VA Secretary Wants New Approach to Veterans’ Benefits

Nov 16, 2017

benefitsVA Secretary, David Shulkin, is calling for a new way of thinking about veterans’ benefits. “I want to see an ongoing dialogue with stakeholders about rationalizing veterans’ benefits—a veteran benefit advisory board that can bring clarity to what we’re trying to do for our veterans and what’s best, and how we can do that in the best way,” Shulkin said.

This new advisory board will help VA focus on key aspects of Veterans Benefits Administration programs, such as providing financial security for those who are severely disabled, providing mental and physical well-being to veterans, offering economic and professional opportunities, and helping them reintegrate back into civilian life.
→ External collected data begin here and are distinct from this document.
Learned estimates of DFT results for possibly hypothetical materials

ML-r2SCAN predicts that InP(110) contacted by MgLa has an interface energy of -2.3 J/m². ML-r²SCAN+rVV10 gives amorphous Zn51W33Ge16 oxide (remark: a learned potential made the glass) a density of 5.7 g/cm³. ML-HSE06 predicts that YMg3N3 [P63/mmc] has an estimated band gap of 2.7 eV. ML-RPBE gives a (114) slab of tetragonal LaRh2GaGe (lanthanum rhodium gallium germanide) [P4/nmm, No. 129] an adsorption energy of O by RPBE of -0.8 eV.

Surrogate-model predictions for materials that may not exist (not simulated directly).

| compound | space group | functional | average sound velocity [km/s] |
|---|---|---|---|
| Rh$_2$Ta$_3$Zn | P4/mmm | ML-r2SCAN meta-GGA | 2.7 |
formula & symmetry & case & theory & remark & result \\
\hline
CsAg2FeV2O8 & Pbcn & - & ML-r²SCAN+U and HSE06 & - & I$_{IR}$ of the strongest band 3466 km/mol \\
amorphous titanium tantalum hafnium oxide (Ti$_{0.49}$Ta$_{0.26}$Hf$_{0.25}$O$_{2.13}$) & - & - & ML-r²SCAN with HSE06's shift & a learned potential made the glass; this method failed a lab check & index of refraction (n) for 633 nm light 2.242 \\
MgTlPO$_4$ & C2/c & - & ML-r2SCAN & - & average phonon frequency ⟨ω⟩ 427 1/cm \\
RhPtTa & P6$_3$/mmc & - & ML-r2SCAN & - & Θ$_D$ 273 K \\
Rh$_2$PaLa$_2$ & C2/c & - & ML-r2SCAN & - & unscreened free-electron (Drude) plasma energy 2.37 eV \\
KMnCrF6 & P321 & at 300 K & ML-r²SCAN+U & - & 100 × τ$_{4ph}$⁻¹/τ$_{total}$⁻¹ for heat-carrying modes 15.5 \\
AuSc$_2$Ge$_2$ & P4/mbm & - & ML-r2SCAN & - & ω$_p$,min 3.29 eV \\
HgFeS$_4$ & I4$_1$md & - & ML-r²SCAN+U & - & m*$_h$,∥c 2.51 m_e \\
Pd$_2$La$_2$Zn$_3$ & C2/m & - & ML-r2SCAN & - & resistivity–mean free path product (ρλ) 17.5 ×10⁻¹⁶ Ω m² \\
VSb$_7$ & P-6m2 & - & ML-r2SCAN & - & imaginary part of the interband dielectric function at 3 eV 21.3 \\
Ti4CoZn & P4/mmm & - & ML-r2SCAN & - & imaginary part of the interband dielectric function at 3 eV 15.7 \\
Fm-3m RbF(100) on Pnma YF3(111) & - & - & ML-r²SCAN+rVV10 with HSE06 band edges & - & electron barrier from YF$_3$ into RbF -1.29 eV \\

Hf in the Pt matrix (T = 400 K) was studied in ML-r²SCAN, where its grain boundary segregation free energy equals -0.11 eV.

Fm-3m ThN(111) on Pca21 ZrO2(100) was studied in ML-r2SCAN+rVV10 with HSE06 band edges (remark: this method failed a lab check), where its Schottky barrier to the conduction band equals 0.93 eV.

Ir2PtGe7 [I4/mmm, no. 139] was studied in ML-r²SCAN, where its predicted electronic band gap equals 0.00 eV.

Within ML-r²SCAN, the Sc2Zr3O4(01-18) surface [R-3m, no. 166] is found to have a surface energy γ of 1.45 J m⁻².

Within ML-r2SCAN+rVV10 with HSE06 band edges, monolayer Sb2Te3 on Zr(0001) (remark: this method failed a lab check) is found to have a Schottky barrier to the conduction band of -0.14 eV.

La6CrPd7S5 [P-3m1, no. 164] was studied in ML-r²SCAN, where its predicted electronic band gap equals 0.00 eV.

Within ML-HSEsol, Sr5GeP2 [P21/c, no. 14] is found to have a static εr of 19.8.

A dilute B dopant in alpha-aluminium was studied in ML-r²SCAN, where its heat of solution ΔH_sol from the pure element equals 0.82 eV.

W3TeS5 [Cmc21, no. 36] was studied in ML-r2SCAN+rVV10, where its B0 equals 52 GPa.

Within ML-r2SCAN+rVV10, the CsGaTe2(22-1) surface [C2/c, no. 15] is found to have a surface energy γ of 0.24 J m⁻².

Within ML-r2SCAN+rVV10 with HSE06 band edges, the CdSe(11-20) (P63mc)/NaCl(100) (Fm-3m) interface is found to have a band offset VBM(CdSe) − VBM(NaCl) of 2.20 eV.

Within ML-r2SCAN+rVV10, the (001) surface of ZrWMoO7 [P1] is found to have a surface energy γ of 1.03 J m⁻².

Within ML-r2SCAN+rVV10, the YSiGe3(11-20) surface [P63/mmc, no. 194] is found to have a workfunction of 4.32 eV.

Within ML-r²SCAN, YFe(PO4)2 [I-4m2] is found to have an effective hole mass of 2.68 m₀.

Y2Ni3GeAs2O12 [Cm, no. 8] was studied in ML-r²SCAN, where its high-frequency relative permittivity equals 4.21.

Within ML-r²SCAN, C14H14S2 [P21, no. 4] is found to have a high-frequency relative permittivity of 3.12.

ML estimates for materials that may not exist (not calculations).

| Formula | Space group | Case | Theory | Remark | Result |
|---|---|---|---|---|---|
| CdAl5Sr | I-4m2 | - | ML-DFT (r2SCAN) | - | ΔE_f -0.13 eV/atom |
| moly disulfide | P6_3/mmc | point defect Ag_S | ML-DD-RSH-CAM | further charges may be stable | E(0/-) - E_VBM 0.77 eV |
| lithium orthophosphate | Pnma | - | ML-r²SCANh | - | predicted E_g 7.58 eV |
| YRh on InP(001) | - | - | ML-r²SCAN with HSE06 band edges | this method failed a lab check | electron injection barrier 0.06 eV |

# Output of a DFT surrogate

| crystal | space group | functional | remark | result |
|---|---|---|---|---|
| rhombohedral Y8CuO4S3 | R-3m | ML-r²SCAN | - | Drude plasma energy (maximum over directions) 3.00 eV |
| cubic Rb2Se (111)/trigonal CaZn2As2 (0001) interface | - | ML-r2SCAN+rVV10 with HSE06 band edges | - | conduction band offset (Rb2Se relative to CaZn2As2) 0.19 eV |
| orthorhombic K2BeSe2 | Ibam | ML-r2SCAN+rVV10 and PBEsol+U | - | sum of IR intensities 1264 km/mol |
| K5Fe8Te10 | I4/m | ML-r2SCAN shifted to the HSE06 gap | - | index of refraction along c at a wavelength of 589 nm 3.37 |
| monoclinic K3Bi2YS6 | C2/m | ML-r2SCAN+rVV10 shifted to the HSE06 gap | - | long-wavelength Δn 0.213 |
| hexagonal Y6ZnIn2 | P-62m | ML-r²SCAN | - | ρλ along the worst axis 85 ×10⁻¹⁶ Ω m² |
| tetragonal AgGa5Se8 | P-42m | ML-r2SCAN+rVV10 shifted to the HSE06 gap | - | RI (long-wavelength limit) 2.64 |
| orthorhombic ordered ZrSn1.5Ge0.5Pd2 | Cmce | ML-r²SCAN | - | arithmetic mean of the phonon frequencies 131 cm⁻¹ |
| cubic K8OSe3 | Pm-3m | ML-HSE | - | predicted direct gap E_g^dir 2.52 eV |
| hexagonal HfZr6Ti2 | P6/mmm | ML-r²SCAN | - | plasmonic quality factor −ε_1/ε_2 at 633 nm 0.08 |
| monoclinic AgZn6Al5 | C2/m | ML-r²SCAN | - | mean atomic volume 15.2 Å³ per atom |
| amorphous AlBScOx (Al:B:Sc = 75:13:12) | - | ML-r2SCAN+rVV10 | a learned potential made the glass | mean coordination of the cations 4.57 |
Machine-learning estimates for possibly hypothetical materials (not simulated directly).

ML-r2SCAN+U run on GdCoO3 in P-4, at 300 K finished: monoisotopic lattice thermal conductivity = 6.0 W m-1 K-1
ML-r²SCAN run on Ca2MgS3 in C2/m, #12, T = 300 K finished: monoisotopic lattice thermal conductivity = 6.5 W m-1 K-1
ML-r²SCAN run on YVNi2Sn2 in Pmn21 finished: κL (avg., isotopically pure, 300 K, r2SCAN-BTE) = 6.9 W m-1 K-1
ML-r²SCAN run on Rb4Re2O9 in C2/c, #15, T = 300 K finished: monoisotopic lattice thermal conductivity = 0.51 W m-1 K-1
ML-r²SCAN run on SrThN2 in P63/mmc finished: κL (avg., isotopically pure, 300 K, r2SCAN-BTE) = 7.1 W m-1 K-1
ML-r²SCAN run on Li4BeO3 in P21212, at 300 K finished: monoisotopic lattice thermal conductivity = 7.5 W m-1 K-1
ML-r²SCAN run on LiBeTiF7 in R3, #146, T = 300 K finished: monoisotopic lattice thermal conductivity = 1.43 W m-1 K-1
ML-r²SCAN run on Ca3SnTe4 in R-3m, #166, temperature: 300 finished: κL (avg., isotopically pure, 300 K, r2SCAN-BTE) = 1.81 W m-1 K-1
ML-r²SCAN run on Ag2RbAlO4 in P-3m1, #164 finished: κL (avg., isotopically pure, 300 K, r2SCAN-BTE) = 6.9 W m-1 K-1
ML-r2SCAN+U run on VMn2GeO4 in Cm, #8, T = 300 K finished: monoisotopic lattice thermal conductivity = 4.2 W m-1 K-1
ML-r²SCAN run on Sn3Ge2RuO12 in I4/m, #87, temperature: 300 finished: κL (avg., isotopically pure, 300 K, r2SCAN-BTE) = 21.9 W m-1 K-1
ML-r²SCAN run on Hf3SnO8 in C222, #21 finished: κL (avg., isotopically pure, 300 K, r2SCAN-BTE) = 13.0 W m-1 K-1
ML-r2SCAN+rVV10 run on LaBeGeH in P3m1, #156 finished: κL (avg., isotopically pure, 300 K, r2SCAN-BTE) = 17.1 W m-1 K-1
ML-r2SCAN+U run on MgMnF5 in P-1, at 300 K finished: monoisotopic lattice thermal conductivity = 3.6 W m-1 K-1
ML-r2SCAN+rVV10 run on Ba2La2Ag2Sb2Te9 in P-1, #2, T = 300 K finished: monoisotopic lattice thermal conductivity = 0.52 W m-1 K-1
ML-r²SCAN run on Na5SiAs3 in P21/c, #14, temperature: 300 finished: κL (avg., isotopically pure, 300 K, r2SCAN-BTE) = 0.77 W m-1 K-1
ML-r²SCAN run on Cd2SnSiAs4 in I-4 finished: κL (avg., isotopically pure, 300 K, r2SCAN-BTE) = 6.5 W m-1 K-1
ML-r²SCAN run on ZnEr2SnP4 in I-42m, #121, T = 300 K finished: monoisotopic lattice thermal conductivity = 6.2 W m-1 K-1
ML-r²SCAN run on MgGa3GeP5 in I-42d finished: κL (avg., isotopically pure, 300 K, r2SCAN-BTE) = 38 W m-1 K-1
ML-r²SCAN run on Zn3Cd3Si2O10 in P63mc finished: κL (avg., isotopically pure, 300 K, r2SCAN-BTE) = 3.08 W m-1 K-1
ML-r²SCAN run on CoAl3Se6 in Cmc21, #36 finished: κL (avg., isotopically pure, 300 K, r2SCAN-BTE) = 3.06 W m-1 K-1
ML-r2SCAN+rVV10 run on In2S5 in R-3c, #167 finished: κL (avg., isotopically pure, 300 K, r2SCAN-BTE) = 2.21 W m-1 K-1
ML-r²SCAN run on La2AsPO8 in P-3m1, #164, T = 300 K finished: monoisotopic lattice thermal conductivity = 3.04 W m-1 K-1
ML-r²SCAN run on CuCdAlTe3 in C2221, #20 finished: κL (avg., isotopically pure, 300 K, r2SCAN-BTE) = 4.9 W m-1 K-1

Estimates from a network trained on simulations for possibly hypothetical materials (not simulated directly)

Within ML-r²SCAN, LiBaInMoO6 (F-43m) is found to have an estimated VBM–CBM gap of 2.54 eV.
amorphous P2O5–SnO2 (86.9 mol% P2O5, 13.1 mol% SnO2) was studied in ML-r²SCAN+rVV10 (remark: a learned potential made the glass), where its energy of formation from the elements equals -2.18 eV per atom.
Within ML-r²SCAN with hybrid band edges, the B0.7Ti0.3SeN0.43/Si interface (remark: a learned potential made the glass; this method failed a lab check) is found to have an Ec(B0.7Ti0.3Se1N0.43) - Ec(Si) of 1.07 eV.
The (110) surface of Ba4ZnGa (P4/mmm) was studied in ML-r²SCAN+rVV10, where its E_vac − EF equals 2.51 eV.
Within ML-r²SCAN with HSE06 band edges, the Pt2Si/GaN (0001) contact (remark: this method failed a lab check) is found to have a Schottky barrier to the conduction band of 0.98 eV.
Within ML-r²SCAN, NdAl14Cu6Rh4 (Imma, no. 74) is found to have a shear modulus G of 84 GPa.
amorphous Hf60Nb40 oxynitride with 47% N was studied in ML-r²SCAN (remark: a learned potential made the glass), where its static relative permittivity εr equals 27.3.
Within ML-r²SCAN+U+rVV10, K3CrBr6 (P21/c) is found to have an estimated VBM–CBM gap of 2.39 eV.
Within ML-PBEsol, a (10-1)-oriented surface of Ti4NbOs (C2/m, no. 12) is found to have an E_vac − EF of 3.61 eV.
the Nb3Ni/Al2O3 interface was studied in ML-r²SCAN (remark: a learned potential made the glass), where its work of separation with slabs frozen at the interface geometry equals 2.57 J/m².
Within ML-PBEsol, ThCo3B2 (P6/mmm, no. 191) is found to have a K0 of 233 GPa.
Within ML-r²SCAN+rVV10 with HSE06 band edges, a cubic LaNi2 (100) contact on cubic MnO (100) (remark: this method failed a lab check) is found to have a Schottky barrier to the conduction band of 0.93 eV.
LiZrPtTl (C2, no. 5) was studied in ML-r²SCAN+rVV10, where its enthalpy of formation equals -0.67 eV per atom.
Within ML-r²SCAN, the (211) surface of Ba26TmO26N (Imm2) (remark: 4f levels left out) is found to have an ionisation energy of 1.98 eV.
amorphous Sb89Ta11 oxynitride with 29% N was studied in ML-r²SCAN (remark: a learned potential made the glass), where its form. energy equals -1.37 eV per atom.
Rb2PbZnF6 (Fm-3m) was studied in ML-r²SCAN, where its estimated VBM–CBM gap equals 4.61 eV.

Predictions of a model fitted to DFT for known or invented materials:

| Formula | Symmetry | System | Functional | Remark | Result |
|---|---|---|---|---|---|
| Zr₅Ge₃(101̄0) contact on SrBi₂O₄(100) | - | - | ML-r2SCAN+rVV10 with HSE06 band edges | this method failed a lab check | n-type SBH 0.25 eV |
| GeTa2O6 | P1 | (01-2) surface, from the bulk band edges | ML-HSE06 | - | VBM depth below vacuum 7.32 eV |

compound & method & remark & material density [g/cc] \\
\hline
amorphous SiS$_9$ & ML-r2SCAN+rVV10 & a learned potential made the glass & 2.0 \\
amorphous Zr$_{42.3}$O$_4$N$_{53.7}$ & ML-r2SCAN+rVV10 & a learned potential made the glass & 5.6 \\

{"formula": "Y2Ni4AlGe3", "sg": "P-4m2", "xc": "ML-DFT (r2SCAN)", "bulk modulus [GPa]": 133}
{"formula": "silver magnesium indium sulfide Ag₂MgIn₂S₅", "sg": "Cmcm", "xc": "ML-DFT (r2SCAN)", "bulk modulus [GPa]": 71}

ML-r2SCAN predicts that ScNi on AlGaN2(000-1) has an areal energy density of the interface of -0.5 J m-2. ML-r2SCAN gives Cu1 Ga1 O4 Sr2 [P21/c, No. 14] an estimated energy band gap of 2.3 eV. ML-r2SCAN gives the (100) surface of Hf2NbP [Cmcm] a vacuum work function of 3.7 eV. ML-r2SCAN gives Ga2 Sc1 W2 [Pmmn, No. 59] a plasma energy ħω_p of 3.4 eV. ML-r2SCAN predicts that Ag1 Pt3 Sn4 Sr2 [P-4m2, No. 115] has a bulk modulus of 88 GPa. ML-r2SCAN predicts that SiO2/HfO2 (amorphous, oxide dipole layer with Po/Gd = 75/25) (remark: a learned potential made the glass; this method failed a lab check; the HfO2 is largely crystalline) has a threshold-voltage change (ΔVTH) of -0.80 V. ML-HSE06 predicts that B4 Si3 [P2/m, No. 10] has an estimated energy band gap of 0.1 eV. ML-r2SCAN gives Ga16Fe4RuC6 [P-1] a shear modulus G of 68 GPa. ML-r²SCAN+rVV10 with HSE06 band edges gives S vacancy in GeSb2S4 [R-3m] (in the growth that favours it most) (remark: further charges may be stable) a defect formation energy E^f for a mid-gap Fermi level of 0.6 eV. ML-HSE06 + spin-orbit coupling gives In0.125Ga0.875As/Hg0.375Mg0.625S0.625Se0.375 on In0.4375Al0.5625P(001) (remark: this method failed a lab check) a conduction band offset of the second layer with respect to the first layer of -0.3 eV. ML-r²SCAN+U gives Ba2 O6 Pt1 V1 [C2/m, No. 12] (remark: without LO-TO splitting) a highest Γ-point phonon frequency of 784 1/cm. ML-HSE06 predicts that amorphous Si30.4Ta3.8Mg3.8O37.8N24.2 (remark: a learned potential made the glass) has an estimated band gap (tail states included) of 3.6 eV.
Estimates, from a fitted model

Columns: ML-estimated atomic volume Ω [Å³]; ML-estimated thermal conductivity κ [W/mK]; ML-estimated highest phonon frequency [THz]
As<sub>2</sub>Br<sub>2</sub>CH<sub>10</sub>Na<sub>3</sub>O<sub>11</sub> is 12.1, 1.01, 87.2
MoO<sub>6</sub>Sr<sub>2</sub>Yb (P2<sub>1</sub>/c, monoclinic) is 13.5, 2.39, 23.6
Bi<sub>2</sub>Cl<sub>8</sub>Pt<sub>7</sub> is 23, 3.08, 10.1
Ag2HgH2Cl4O is 19.0, 0.378, 49.9
CsSmGeS4 is 28, 0.95, 12.7
In<sub>3</sub>K is 31, 4.81, 4.89
Cs2Ca2Cr2O11Cl2 is 18.5, 1.52, 31.6
Rb2AlBi5O11 is 17.3, 0.89, 23.6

Sr3As2Se3S3 (R3c) by ML-r2SCAN => polaron binding energy for electrons 48 meV
ZrInCuSe3 (P21) by ML-r2SCAN => polaron binding energy for electrons 27 meV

“We need more incentives for achieving wellness and independence,” Shulkin said. “This should be a system that focuses on veterans’ abilities, not on their disabilities. VA needs to transform into an organization where we are veteran advocates and we facilitate them getting benefits, not being the gatekeeper of benefits decisions.”

He went on to say, “Let me be clear though, this isn’t about taking away benefits from veterans. This is about making benefits work better for veterans and transforming the Department of Veterans Affairs to do better for years and for generations of future veterans. I think they deserve no less than that.”

He believes veterans’ benefits is an area the department can do better in and they need to have a far less complicated system in place. He also said the whole benefits program has never received a full systematic review.

“The system, it appears to me, puts VA in an adversarial relationship with veterans, where they have to come to us and ask, rather than we are trying to help them.”

Mandatory VA spending for benefits has increased by more than $80 billion over the past 30-40 years; $13.7 billion in 1980 to $95.3 billion in 2017. Prior to 2004, military veterans couldn’t receive DOD retirement benefits and VA Disability compensation at the same time. By 2013, 59,000 DOD retirees received concurrent benefits, along with Social Security, totaling more than $35 billion. Administrative costs have also risen. In 2000, the cost was $1 billion; now, $5 billion.

“We have to make simpler benefit determinations,” he said. “Frankly, we’re spending too much on admin costs and we have to let veterans know what they can expect. They shouldn’t have to constantly be refilling claims to get what they deserve. We must emphasize service-connection disabilities, so we aren’t compensating veterans for age-related issues. We have to focus benefits on enabling independence, so veterans can succeed on their own because that’s what I think leads towards feeling a sense of well-being.”

The department has started implementing changes. They recently launched the Rapid Appeals Modernization Program (RAMP), which will let veterans choose from several paths to resolve pending claims. The goal of this program is to give veterans the earliest possible resolution of their pending claims with the VBA.

Later this month, the department will begin making VA benefit determinations for military members on the day they leave service.

In the future, he wants VA to make instant decisions, like the way we can check our credit scores immediately.